*TASK DESCRIPTION:* In the guest post on poll results below, what does Dave in Florida do for a living?

*SELECTED TEXT:*
__________________________________________________
Thursday, September 20, 2012

Special Guest Post by Dave In Florida: The Real Poll Results

Good morning, y'all. I have a special treat for all fourteen of you today. For this post, I'm turning over the keyboard to fellow Ace of Spades HQ Moron Dave in Florida wherein he'll explain what the poll numbers should be.

I'm sure that everyone sees all the poll results that show President Obama with a slight lead nationally despite all evidence that should show him trailing Mitt Romney. There's more to this than meets the eye, as is common with political matters.

Dave is an engineer and works with numbers for a living as I once did. He's gone through the figures in these polls and will show that this presidential race is far from over and Obama is not in the lead as the MFM would have you believe.

Fair Warning: this post contains maths and it's quite comprehensive in showing how the actual numbers were reached. I concur with Dave's conclusion: Mitt is actually ahead.

Got your coffee ready? Good.

Take it away, Dave...



There has been considerable discussion among us all regarding the validity of
the national polls that are being published.  Obviously, when polls are being
put out that use samples that are larger than the results of the 2008 election,
then many of us become suspicious.  With this latest round of Eeyorism (Erick
and Ace, I'm looking at you), I decided that I was going to take a real look at
the polls and see if I could make sense of them.

As I examined the top line numbers, I realized what has been bugging me for
months about the polls.  There isn't enough noise in the samples to make them
credible.  Let me give an example I am used to in the real world.  If you sample
a specific frequency for a signal, you expect to see a lot of noise from other
signals in other bands interfering with your sample, due to harmonics.  What is
done is, the sample band is run through a filter to clean up the signal, removing
spurious signals first.

Look at the results of 7 polls currently being used in the RCP average:

Tipp - O+2
CBS/NYT - O+3
Fox - O+5
Ipsos - O+3
Dem Corps - O+5
ABC/WaPo - O+1
WSJ/NBC - O+5

Those are all in a nice tight grouping with an average of 3, with not a single
results more than 2 away from the average.  It looks like nothing is outside of
a single standard deviation.  That alone is a HIGHLY unlikely event.  I'm not
expert enough of a statistician to figure out the odds, but the probability of
getting a random sample this tight is very low against a truly random signal. 
In the signal processing world, we would look at this result and ask what type
of filter was used on the source signal, it doesn't occur in nature.

So if I want to be paranoid, I can think of an alternate sampling method that
would result in these results.  Suppose I start with a very large sample with a
relatively even distribution, such as 100,000 marbles which are half red and
half blue, then I determine that I want to end up with a result that I have
selected 52% blue marbles.  What I can do is keep picking marbles until I have
selected enough to show a random sample was used (e.g. at least 800 selections)
but not stop the selection until I reach the 52% number.  I might get there at
800, or at 900, or even at 1000.  But it won't take me long to get a result that
is a desired small deviation away from the actual distribution of the entire
population.

If I then report those results as an actual probabilistic outcome and not report
that I had a specific result desired, then it is not discernible from examining
the results.  Hence the old saying, "lie, damn lies, and statistics".
__________________________________________________
*RECORDS PROVIDED:*

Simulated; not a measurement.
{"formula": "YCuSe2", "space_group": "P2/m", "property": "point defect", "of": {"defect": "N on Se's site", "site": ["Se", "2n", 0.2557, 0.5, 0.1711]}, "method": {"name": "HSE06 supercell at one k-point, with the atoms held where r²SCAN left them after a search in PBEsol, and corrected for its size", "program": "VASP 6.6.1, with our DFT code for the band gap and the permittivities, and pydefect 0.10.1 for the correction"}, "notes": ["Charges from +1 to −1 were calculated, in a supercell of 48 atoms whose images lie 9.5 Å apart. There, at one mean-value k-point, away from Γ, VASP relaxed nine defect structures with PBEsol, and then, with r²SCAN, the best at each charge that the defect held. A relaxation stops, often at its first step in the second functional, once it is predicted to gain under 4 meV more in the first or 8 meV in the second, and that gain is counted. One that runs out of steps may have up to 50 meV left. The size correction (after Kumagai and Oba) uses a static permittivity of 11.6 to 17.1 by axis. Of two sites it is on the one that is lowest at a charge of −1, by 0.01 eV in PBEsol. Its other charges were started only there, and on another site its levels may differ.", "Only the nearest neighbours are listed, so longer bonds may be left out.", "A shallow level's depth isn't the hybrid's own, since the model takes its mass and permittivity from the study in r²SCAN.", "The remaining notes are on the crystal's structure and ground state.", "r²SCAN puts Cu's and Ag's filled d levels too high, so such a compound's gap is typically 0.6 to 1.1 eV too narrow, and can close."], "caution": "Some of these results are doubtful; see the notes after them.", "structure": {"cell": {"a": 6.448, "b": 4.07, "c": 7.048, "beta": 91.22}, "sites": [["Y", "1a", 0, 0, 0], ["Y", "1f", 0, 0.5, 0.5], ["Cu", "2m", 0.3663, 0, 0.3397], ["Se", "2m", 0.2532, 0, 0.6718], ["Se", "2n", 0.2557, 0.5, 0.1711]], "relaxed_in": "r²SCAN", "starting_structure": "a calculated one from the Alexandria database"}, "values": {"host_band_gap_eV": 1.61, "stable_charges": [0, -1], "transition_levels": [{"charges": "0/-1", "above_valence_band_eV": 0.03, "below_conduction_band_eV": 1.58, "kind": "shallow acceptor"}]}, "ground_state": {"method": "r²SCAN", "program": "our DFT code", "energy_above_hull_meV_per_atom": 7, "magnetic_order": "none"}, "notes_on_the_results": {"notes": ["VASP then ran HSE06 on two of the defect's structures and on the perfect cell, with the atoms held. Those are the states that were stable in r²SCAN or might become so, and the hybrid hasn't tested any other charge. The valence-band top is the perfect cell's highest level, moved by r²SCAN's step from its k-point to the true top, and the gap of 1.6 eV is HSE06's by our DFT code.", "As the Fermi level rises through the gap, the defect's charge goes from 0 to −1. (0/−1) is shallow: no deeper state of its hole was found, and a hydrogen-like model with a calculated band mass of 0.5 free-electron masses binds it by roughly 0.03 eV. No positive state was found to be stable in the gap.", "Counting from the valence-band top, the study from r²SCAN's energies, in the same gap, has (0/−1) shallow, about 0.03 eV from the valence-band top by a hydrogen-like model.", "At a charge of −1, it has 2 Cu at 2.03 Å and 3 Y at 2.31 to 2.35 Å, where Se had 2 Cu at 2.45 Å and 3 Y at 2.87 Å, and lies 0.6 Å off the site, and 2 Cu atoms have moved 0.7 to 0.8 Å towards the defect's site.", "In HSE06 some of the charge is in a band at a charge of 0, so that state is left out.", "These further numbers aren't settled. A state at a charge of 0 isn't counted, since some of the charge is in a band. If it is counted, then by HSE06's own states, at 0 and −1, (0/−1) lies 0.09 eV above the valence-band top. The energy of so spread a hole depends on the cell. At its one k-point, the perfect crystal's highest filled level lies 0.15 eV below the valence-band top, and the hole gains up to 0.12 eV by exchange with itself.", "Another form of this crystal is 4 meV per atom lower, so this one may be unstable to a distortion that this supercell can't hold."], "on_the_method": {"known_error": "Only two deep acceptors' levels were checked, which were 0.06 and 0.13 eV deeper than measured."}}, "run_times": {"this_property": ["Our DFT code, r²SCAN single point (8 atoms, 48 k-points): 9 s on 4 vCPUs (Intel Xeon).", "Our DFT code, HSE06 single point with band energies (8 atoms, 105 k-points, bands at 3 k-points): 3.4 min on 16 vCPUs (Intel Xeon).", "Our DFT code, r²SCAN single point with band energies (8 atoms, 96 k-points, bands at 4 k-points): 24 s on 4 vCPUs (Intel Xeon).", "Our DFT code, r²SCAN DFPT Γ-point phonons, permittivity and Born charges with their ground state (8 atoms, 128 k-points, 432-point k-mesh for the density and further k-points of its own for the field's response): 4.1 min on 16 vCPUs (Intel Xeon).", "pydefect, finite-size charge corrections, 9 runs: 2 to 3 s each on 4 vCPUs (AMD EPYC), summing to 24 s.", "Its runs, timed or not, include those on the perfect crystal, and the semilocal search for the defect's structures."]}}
__________________________________________________
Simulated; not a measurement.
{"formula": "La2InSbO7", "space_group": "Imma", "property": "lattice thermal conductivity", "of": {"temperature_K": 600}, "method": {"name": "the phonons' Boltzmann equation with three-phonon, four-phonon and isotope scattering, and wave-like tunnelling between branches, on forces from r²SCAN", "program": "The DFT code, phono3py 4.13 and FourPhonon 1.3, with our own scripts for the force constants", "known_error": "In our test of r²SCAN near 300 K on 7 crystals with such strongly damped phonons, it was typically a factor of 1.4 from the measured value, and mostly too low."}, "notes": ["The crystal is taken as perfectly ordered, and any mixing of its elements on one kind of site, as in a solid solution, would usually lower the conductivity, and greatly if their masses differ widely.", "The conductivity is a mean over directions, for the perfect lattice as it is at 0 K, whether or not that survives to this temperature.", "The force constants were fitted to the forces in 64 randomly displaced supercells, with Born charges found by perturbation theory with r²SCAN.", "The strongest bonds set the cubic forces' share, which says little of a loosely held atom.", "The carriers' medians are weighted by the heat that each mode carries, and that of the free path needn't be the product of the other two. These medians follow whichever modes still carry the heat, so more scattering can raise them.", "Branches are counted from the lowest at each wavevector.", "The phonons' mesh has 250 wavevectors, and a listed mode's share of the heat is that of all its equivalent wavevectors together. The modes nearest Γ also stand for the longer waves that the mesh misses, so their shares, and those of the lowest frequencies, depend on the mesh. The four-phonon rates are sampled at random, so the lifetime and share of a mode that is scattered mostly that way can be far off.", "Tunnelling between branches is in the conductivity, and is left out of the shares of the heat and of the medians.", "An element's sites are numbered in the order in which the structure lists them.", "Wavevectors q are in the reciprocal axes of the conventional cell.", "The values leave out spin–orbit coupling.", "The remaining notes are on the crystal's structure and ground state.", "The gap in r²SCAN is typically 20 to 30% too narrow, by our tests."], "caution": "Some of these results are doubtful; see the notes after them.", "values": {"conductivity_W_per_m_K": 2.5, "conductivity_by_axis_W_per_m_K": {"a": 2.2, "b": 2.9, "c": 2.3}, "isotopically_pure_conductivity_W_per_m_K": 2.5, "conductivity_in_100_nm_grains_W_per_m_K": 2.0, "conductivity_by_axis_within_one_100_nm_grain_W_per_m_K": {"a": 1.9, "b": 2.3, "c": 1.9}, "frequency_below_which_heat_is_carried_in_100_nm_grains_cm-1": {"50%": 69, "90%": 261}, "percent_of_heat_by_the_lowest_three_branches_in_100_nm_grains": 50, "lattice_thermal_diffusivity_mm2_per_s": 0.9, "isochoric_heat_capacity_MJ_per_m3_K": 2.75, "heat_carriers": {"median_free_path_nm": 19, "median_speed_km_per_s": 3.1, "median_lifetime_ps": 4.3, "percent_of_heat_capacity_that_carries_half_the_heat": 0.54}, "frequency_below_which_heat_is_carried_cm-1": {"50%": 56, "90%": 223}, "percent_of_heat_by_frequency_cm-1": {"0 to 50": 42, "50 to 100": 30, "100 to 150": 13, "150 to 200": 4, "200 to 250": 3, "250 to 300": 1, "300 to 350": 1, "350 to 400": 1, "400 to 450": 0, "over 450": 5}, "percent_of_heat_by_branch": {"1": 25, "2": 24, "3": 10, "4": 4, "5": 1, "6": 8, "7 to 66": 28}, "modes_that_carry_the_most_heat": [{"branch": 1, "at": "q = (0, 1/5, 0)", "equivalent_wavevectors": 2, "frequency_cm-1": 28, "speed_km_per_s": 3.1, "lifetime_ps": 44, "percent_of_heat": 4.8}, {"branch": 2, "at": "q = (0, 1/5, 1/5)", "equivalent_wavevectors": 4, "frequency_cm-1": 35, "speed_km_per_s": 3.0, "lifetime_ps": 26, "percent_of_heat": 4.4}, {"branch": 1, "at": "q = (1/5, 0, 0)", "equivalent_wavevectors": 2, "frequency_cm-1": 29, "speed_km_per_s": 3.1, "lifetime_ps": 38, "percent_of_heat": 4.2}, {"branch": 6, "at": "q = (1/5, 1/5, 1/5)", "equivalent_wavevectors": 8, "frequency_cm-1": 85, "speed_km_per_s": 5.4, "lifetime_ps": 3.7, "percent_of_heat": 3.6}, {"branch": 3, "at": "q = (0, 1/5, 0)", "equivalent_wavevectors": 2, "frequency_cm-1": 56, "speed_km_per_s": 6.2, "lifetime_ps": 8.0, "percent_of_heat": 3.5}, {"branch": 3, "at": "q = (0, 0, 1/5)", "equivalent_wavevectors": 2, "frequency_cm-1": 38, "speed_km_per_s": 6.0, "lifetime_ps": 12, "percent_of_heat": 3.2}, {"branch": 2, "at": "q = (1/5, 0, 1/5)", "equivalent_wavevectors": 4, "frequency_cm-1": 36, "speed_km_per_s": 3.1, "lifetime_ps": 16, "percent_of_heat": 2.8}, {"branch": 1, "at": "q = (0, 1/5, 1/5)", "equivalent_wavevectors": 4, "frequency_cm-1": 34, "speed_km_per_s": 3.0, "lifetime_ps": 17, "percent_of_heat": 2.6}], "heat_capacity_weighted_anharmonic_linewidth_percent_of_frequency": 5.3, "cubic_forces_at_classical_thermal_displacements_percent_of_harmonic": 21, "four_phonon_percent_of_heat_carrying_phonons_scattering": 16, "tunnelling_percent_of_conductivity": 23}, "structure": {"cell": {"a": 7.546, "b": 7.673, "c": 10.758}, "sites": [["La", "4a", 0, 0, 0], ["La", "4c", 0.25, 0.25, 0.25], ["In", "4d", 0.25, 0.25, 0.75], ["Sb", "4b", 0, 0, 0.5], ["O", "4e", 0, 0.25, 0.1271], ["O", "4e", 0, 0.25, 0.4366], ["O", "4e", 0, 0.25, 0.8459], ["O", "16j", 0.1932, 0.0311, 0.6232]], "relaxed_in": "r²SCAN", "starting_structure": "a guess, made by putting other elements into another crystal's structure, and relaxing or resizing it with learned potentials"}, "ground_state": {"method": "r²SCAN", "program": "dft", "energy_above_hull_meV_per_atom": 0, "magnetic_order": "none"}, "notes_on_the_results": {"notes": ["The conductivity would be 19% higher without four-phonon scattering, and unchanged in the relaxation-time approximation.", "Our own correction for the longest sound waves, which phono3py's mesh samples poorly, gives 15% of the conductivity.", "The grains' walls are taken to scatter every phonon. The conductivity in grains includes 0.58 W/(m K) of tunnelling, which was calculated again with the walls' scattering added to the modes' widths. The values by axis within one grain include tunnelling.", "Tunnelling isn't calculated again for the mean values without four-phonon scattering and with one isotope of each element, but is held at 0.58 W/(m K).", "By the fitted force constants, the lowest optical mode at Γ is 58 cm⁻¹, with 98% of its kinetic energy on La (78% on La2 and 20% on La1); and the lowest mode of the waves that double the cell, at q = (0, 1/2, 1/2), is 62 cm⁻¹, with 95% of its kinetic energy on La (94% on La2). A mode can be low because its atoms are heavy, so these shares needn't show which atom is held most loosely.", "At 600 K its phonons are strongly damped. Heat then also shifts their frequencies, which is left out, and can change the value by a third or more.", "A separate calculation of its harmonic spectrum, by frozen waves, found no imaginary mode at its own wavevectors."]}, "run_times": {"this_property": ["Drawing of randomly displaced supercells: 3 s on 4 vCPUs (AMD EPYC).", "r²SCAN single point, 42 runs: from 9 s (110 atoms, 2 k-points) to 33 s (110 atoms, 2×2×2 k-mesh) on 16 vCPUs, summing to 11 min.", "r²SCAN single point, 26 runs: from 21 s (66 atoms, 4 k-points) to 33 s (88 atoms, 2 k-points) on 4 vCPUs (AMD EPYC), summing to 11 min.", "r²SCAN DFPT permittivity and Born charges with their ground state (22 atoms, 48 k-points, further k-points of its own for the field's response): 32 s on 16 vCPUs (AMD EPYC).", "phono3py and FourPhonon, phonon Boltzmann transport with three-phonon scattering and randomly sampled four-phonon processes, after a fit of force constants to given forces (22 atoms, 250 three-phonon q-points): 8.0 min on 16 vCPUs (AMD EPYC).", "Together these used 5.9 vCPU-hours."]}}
__________________________________________________
*EXERCISE OUTPUT:* He is an engineer who works with numbers.